From the records below, print exactly the lines starting at the one containing "We optimised the" and ending at the one containing "HSE06 (our DFT code) | 7×6×5 | 54 s on 8 CPUs", ends included, and nothing else.

(MATERIAL PROVIDED)

Computed properties of Cu6Zn5Ge (P2/m)

The starting structure is a calculated one from the Alexandria database (agm006131356).

Method
We optimised the atoms and lattice with plane-wave r2SCAN in our DFT code, keeping the symmetry. For comparison we relaxed it with PBEsol (our DFT code) and the machine-learned potential PET-OMat-S.

Computing times, on virtual CPUs of a shared AMD EPYC server
Method | k-points | One run
r2SCAN (our DFT code) | 7×6×5 | 87 s on 1 CPU
r2SCAN (VASP) | 7×6×5 | not given
PBEsol (our DFT code) | 7×6×5 | 62 s on 1 CPU
r2SCAN (our DFT code, second run) | 7×6×5 | 72 s on 1 CPU
HSE06 (our DFT code) | 7×6×5 | 54 s on 8 CPUs
PET-OMat-S | n/a | under 1 s on 1 CPU
One run is the wall time to compute the 12-atom cell from scratch, at fixed geometry with those k-points, plus any analysis of its bands, orbitals and charges, which differs between methods.

The density of states is a broadened average over interpolated bands, and can be 20% or more from the value at the Fermi level itself.

Structure
data_Cu6Zn5Ge
_symmetry_space_group_name_H-M 'P2/m'
_symmetry_Int_Tables_number 10
_cell_length_a 4.455
_cell_length_b 5.342
_cell_length_c 6.59
_cell_angle_alpha 90
_cell_angle_beta 104.54
_cell_angle_gamma 90
loop_
_atom_site_label
_atom_site_fract_x
_atom_site_fract_y
_atom_site_fract_z
Cu1 0 0.2482 0
Cu2 0.237 0.248 0.6703
Zn1 0.5 0 0
Zn2 0.2549 0 0.3389
Zn3 0.2562 0.5 0.3425
Ge1 0.5 0.5 0

Stability
At 0 K, PBEsol finds no imaginary vibration at the zone centre.

Properties
Formation energy (eV/atom): r2SCAN gives −0.049, PBEsol gives −0.067, PET-OMat-S gives −0.056
Volume per atom (Å³): r2SCAN gives 12.65, PBEsol gives 12.50, PET-OMat-S gives 13.17
Bulk modulus (GPa): PBEsol gives 133, PET-OMat-S gives 105
Density of states within 0.4 eV of E_F (states/eV per atom): r2SCAN gives 0.25, PBEsol gives 0.26
Shear modulus (GPa): PBEsol gives 47, PET-OMat-S gives 41
Debye temperature from elasticity (K): PBEsol gives 335, PET-OMat-S gives 315
Highest phonon at Γ (cm⁻¹): PBEsol gives 225, PET-OMat-S gives 215

It has no band gap in r2SCAN. It has none in HSE06 either.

Trigonal Ag9Al5In from first principles

Ag9Al5In was modelled from Ag3Al2 (P-3m1) by replacing 16.7% of the Al by Ga in an ordered pattern, then replacing Ga by In.

Structure relaxed by r2SCAN in our DFT code. Relaxed separately: PBEsol (our DFT code) and the machine-learned potential PET-OMAD-S.

Computing times, on virtual CPUs of a shared AMD EPYC server
Method | k-points | One run
r2SCAN (our DFT code) | 5×5×5 | 2.1 min on 1 CPU
r2SCAN (GPAW) | 5×5×5 | not given
PBEsol (our DFT code) | 5×5×5 | 68 s on 1 CPU
r2SCAN+rVV10 (our DFT code) | 5×5×5 | 72 s on 1 CPU
HSE06 (our DFT code) | 5×5×5 | 87 s on 8 CPUs
PET-OMAD-S | n/a | under 1 s on 1 CPU
One run is the wall time to compute the 15-atom cell from scratch, at fixed geometry with those k-points, plus any analysis of its bands, orbitals and charges, which differs between methods.

A machine-learned potential finds that this structure, once disturbed, distorts and gains at least 7 meV per atom. The density of states is a broadened average over interpolated bands, and can be 20% or more from the value at the Fermi level itself.

Property | r2SCAN | PBEsol | PET-OMAD-S
Formation energy (eV/atom) | 0.016 | −0.012 | 0.006
Volume per atom (Å³) | 18.55 | 18.12 | 18.13
Density of states within 0.4 eV of E_F (states/eV per atom) | 0.25 | 0.27 | n/a

It has no band gap in r2SCAN. It has none in HSE06 either. With 7×7×7 k-points in place of 5×5×5, r2SCAN gives a density of states within 0.4 eV of E_F of 0.27 states/eV per atom.

At 0 K, PET-OMAD-S finds it unstable, with imaginary vibration at the zone centre (down to 38i cm⁻¹).

The crystal is trigonal, R3 (No. 146, hexagonal axes), with a = 7.684 Å, c = 16.323 Å. Its sites are In 3a (0, 0, 0.2756); Al 3a (0, 0, 0.6171), 3a (0, 0, 0.9478), 9b (0.0010, 0.3353, 0.0472); Ag 9b (0.3336, 0.3277, 0.0129), 3a (0, 0, 0.1102), 3a (0, 0, 0.4525), 3a (0, 0, 0.7845), 9b (0.0009, 0.3539, 0.2107).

(End MATERIAL PROVIDED)

» RESULT OF THE TASK
We optimised the atoms and lattice with plane-wave r2SCAN in our DFT code, keeping the symmetry. For comparison we relaxed it with PBEsol (our DFT code) and the machine-learned potential PET-OMat-S.

Computing times, on virtual CPUs of a shared AMD EPYC server
Method | k-points | One run
r2SCAN (our DFT code) | 7×6×5 | 87 s on 1 CPU
r2SCAN (VASP) | 7×6×5 | not given
PBEsol (our DFT code) | 7×6×5 | 62 s on 1 CPU
r2SCAN (our DFT code, second run) | 7×6×5 | 72 s on 1 CPU
HSE06 (our DFT code) | 7×6×5 | 54 s on 8 CPUs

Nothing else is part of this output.